Wednesday, October 28, 2009

Pensioner: Daniel Hollowell, 33rd Regiment of Foot

When General Howe’s army landed in Maryland to advance on Philadelphia on 23 August 1777, 30-year-old Daniel Hollowell was among the soldiers in the light infantry company of the 33rd Regiment serving in the 1st Battalion of Light Infantry. Hollowell (who's name is spelled various ways on the muster rolls and other documents) had been a soldier since 1766 or 1767 so it was fitting that he was among the experienced men in the elite light infantry. Although he must have been a generally well-behaved and trusted soldier to serve in this corps, on this campaign he ran into some trouble.

Four days after the initial landing while the army was still preparing to advance, Hollowell was confined by his company commander “irregular behaviour.” When he was put into confinement, his necessaries (extra shirts, stockings and shoes) were taken to him and remained with him while he was a prisoner. On campaign, “confinement” by the quarter-guard seems to have had a probationary nature, with Hollowell doing normal duty during the day but being put under the supervision of the guard at night. On 31 August, after four days of this confinement, Hollowell was turned over to the quarter-guard at dusk as usual. A few hours later he and his necessaries were missing, but no word of a deserter seems to have reached the men on piquet duty around the periphery of the encampment.

At around 9PM, an advanced piquet (one of a series of sentries placed at intervals) belonging to the light infantry battalion noticed an approaching man fall in the road. The piquet challenged, and it was a drunken Hollowell who got up and approached out of the darkness. When questioned by the piquet, Hollowell claimed to be bringing a drink to a comrade who was also a sentry. It is not clear whether this was before or after the quarter-guard determined that Hollowell was missing, but the piquet was not alarmed by the discovery and simply pointed him in the right direction.

Some minutes later the piquet heard another disturbance in bushes near his post.
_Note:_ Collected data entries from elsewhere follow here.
Computed values

According to r2SCAN+rVV10, AcPdSb [No. 194] has a Vzz at the Sb nucleus of -10.0 ×10²¹ V/m², a Sb-site field-gradient asymmetry parameter of 0.00, a Sb NQCC (absolute value) of 131 MHz and a highest Sb NQR frequency of 39.4 MHz.

According to DFT-r2SCAN, WPd₂Pt₃ [No. 10] has a plasma energy of 5.57 eV, a square root of the mean-square Fermi velocity of 4.90 ×10⁵ m/s, a λ × ρ0 of 8.50 ×10⁻¹⁶ Ω m², a smallest principal plasma frequency of 3.45 eV, a largest intraband plasma frequency of 7.26 eV and a product of bulk resistivity and mean free path (ρ0λ) along the optimal axis of 5.23 ×10⁻¹⁶ Ω m².

At the DFT-r2SCAN level, Nb₅Cu [No. 65] shows a hyperbolic bandwidth of 0.00 eV and a mean interband ε″ (800–2500 nm) of 63.

According to DFT-r2SCAN, Ca₄RuGa [No. 15] has a small-sphere absorption in water over the 400–700 nm range of 24 μm²/μm³ and a small-sphere absorption in water over the 700–1350 nm range of 5.8 μm²/μm³.

At the DFT-r2SCAN level, Pd₈SnSb₂ [No. 8] shows a resistivity–mean free path product along the worst axis of 24.5 ×10⁻¹⁶ Ω m².

At the r2SCAN+rVV10 level, La6Bi3SbTe2 [C2/m] shows an average volume of lanthanum atoms by Bader partitioning of 24.9 Å³, an average volume of bismuth atoms by Bader partitioning of 46.4 Å³, an average volume of antimony atoms by Bader partitioning of 45.4 Å³ and an average volume of tellurium atoms by Bader partitioning of 44.3 Å³.

According to r2SCAN+U, Fe3O4 [Cmcm] has an electron DOS mass mde of 11 m₀, an effective density of states in the conduction band at 300 K of 9.5e+20 cm^-3, a spacing of the two lowest conduction bands in the spin channel of the CBM of 0.00 eV, a hole eff. mass of 9.2 m₀, a density of states effective mass of holes of 12 m₀ and an effective DOS Nv (T = 300 K) of 1e+21 cm^-3.

At the DFT-r2SCAN level, CaMg₃Si₄O₁₂ [No. 5] shows a Si 3p orbital occupancy per atom of 0.9, a centre of gravity of the occupied Si 3p states with respect to the top of the valence band of -4.23 eV, an O 2p orbital occupancy per atom of 5.3 and a centre of gravity of the occupied O 2p states with respect to the top of the valence band of -2.41 eV.

According to DFT-r2SCAN, Hf₈Co₃Cu [No. 21] has a mean Bader charge on hafnium atoms of 0.89 e, a mean Bader charge on cobalt atoms of -1.83 e and a mean Bader charge on copper atoms of -1.61 e.

According to r2SCAN+U, YCr₃(BO₃)₄ [No. 155] has a local magnetic moment on Cr of 2.44 μB.

At the DFT-r2SCAN level, NaAlUO₅ [No. 15] shows a heat of formation of -3.0 eV/atom.

At the DFT-r2SCAN level, Ba₅V₃O₁₂F apatite shows a conduction-band effective mass parallel to the ab plane of 47 m₀ and a c-axis electron effective mass of 5.9 m₀.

With PBE, we obtain for the (110) face of Li-Lu-In compound Li2LuIn in Fm-3m (7.2 Å slab) a work function of 3.76 eV.
Calculations on the (110) face of Cs2PtH3F3 in Fmm2 (9.3 Å slab) with r2SCAN yield a surface energy of 0.18 J/m².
Crystal  Symmetry  Theory  4d-projected electron count per Y site in the occupied bands  DOS-weighted average of E − EF over occupied Y 4d states [eV]  3d-projected electron count per Cu site in the occupied bands  DOS-weighted average of E − EF over occupied Cu 3d states [eV]  4s-projected electron count per Ge site in the occupied bands  DOS-weighted average of E − EF over occupied Ge 4s states [eV]
CuY2Ge2  C2/m  DFT (r2SCAN)  2.1  -2.41  9.7  -3.60  1.4  -9.00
DFT results

| Crystal | Space group | Functional | Calculated max. energy gap near EF [eV] | Calculated occupied-unoccupied gap [eV] |
|---|---|---|---|---|
| TiSiO4 | Pmn21 | SCAN | 2.080 | 2.080 |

Receiving no response to his challenges, the piquet attempted to fire, but his musket misfired. Advancing to investigate, the piquet found Hollowell who this time claimed to be trying to find his way back to the encampment. Not having any reason to be suspicious of him, the piquet once again pointed him in the right direction and sent him on his way.

Around dawn, two non-commissioned officers who were visiting the sentries discovered one soldier carefully observing something in front. The sentry pointed out a man approaching to whom the sentry had twice called challenges but gotten no response. The non-commissioned officers stepped out of view to let him get closer. When the intruder was about forty yards away, they rushed out and ordered him to stand. It was Hollowell, who this time claimed that he was going to wash a shirt (according to one of the non-commissioned officers) or to fill a canteen (according to the other). Not satisfied with Hollowell’s explanation, the non-commissioned officers confined him. He was wearing a cloak over his clothing, and when searched was found to be carrying nothing besides a canteen.

When Hollowell was tried the next day by a general court martial for desertion, he testified that he was drunk, had no intention of desertion, but had simply lost his way and was making for the camp fires of the battalion when he was taken. The court inquired whether he had taken his necessaries with him. When he was reported missing from the quarter-guard the serjeant of the guard was unable to locate Hollowell’s necessaries but testified that they were present again after Hollowell was once more confined. No explanation was given for this anomaly, but since Hollowell had not been carrying any extra clothing no further inquiry was made. He was never seen going away from the army and never behaved as though attempting to desert. The court found Hollowell innocent and released him. Oddly enough no one sought an explanation for why he was away from confinement or how he had gotten liquor.

We have no evidence that Hollowell got into any other trouble. He continued in the 33rd Regiment until 1791 when he was discharged and received an out-pension, but soon enlisted again in the 95th Regiment for another six years. He was finally discharged and pensioned in 1798 at the age of 54 after 32 years of service.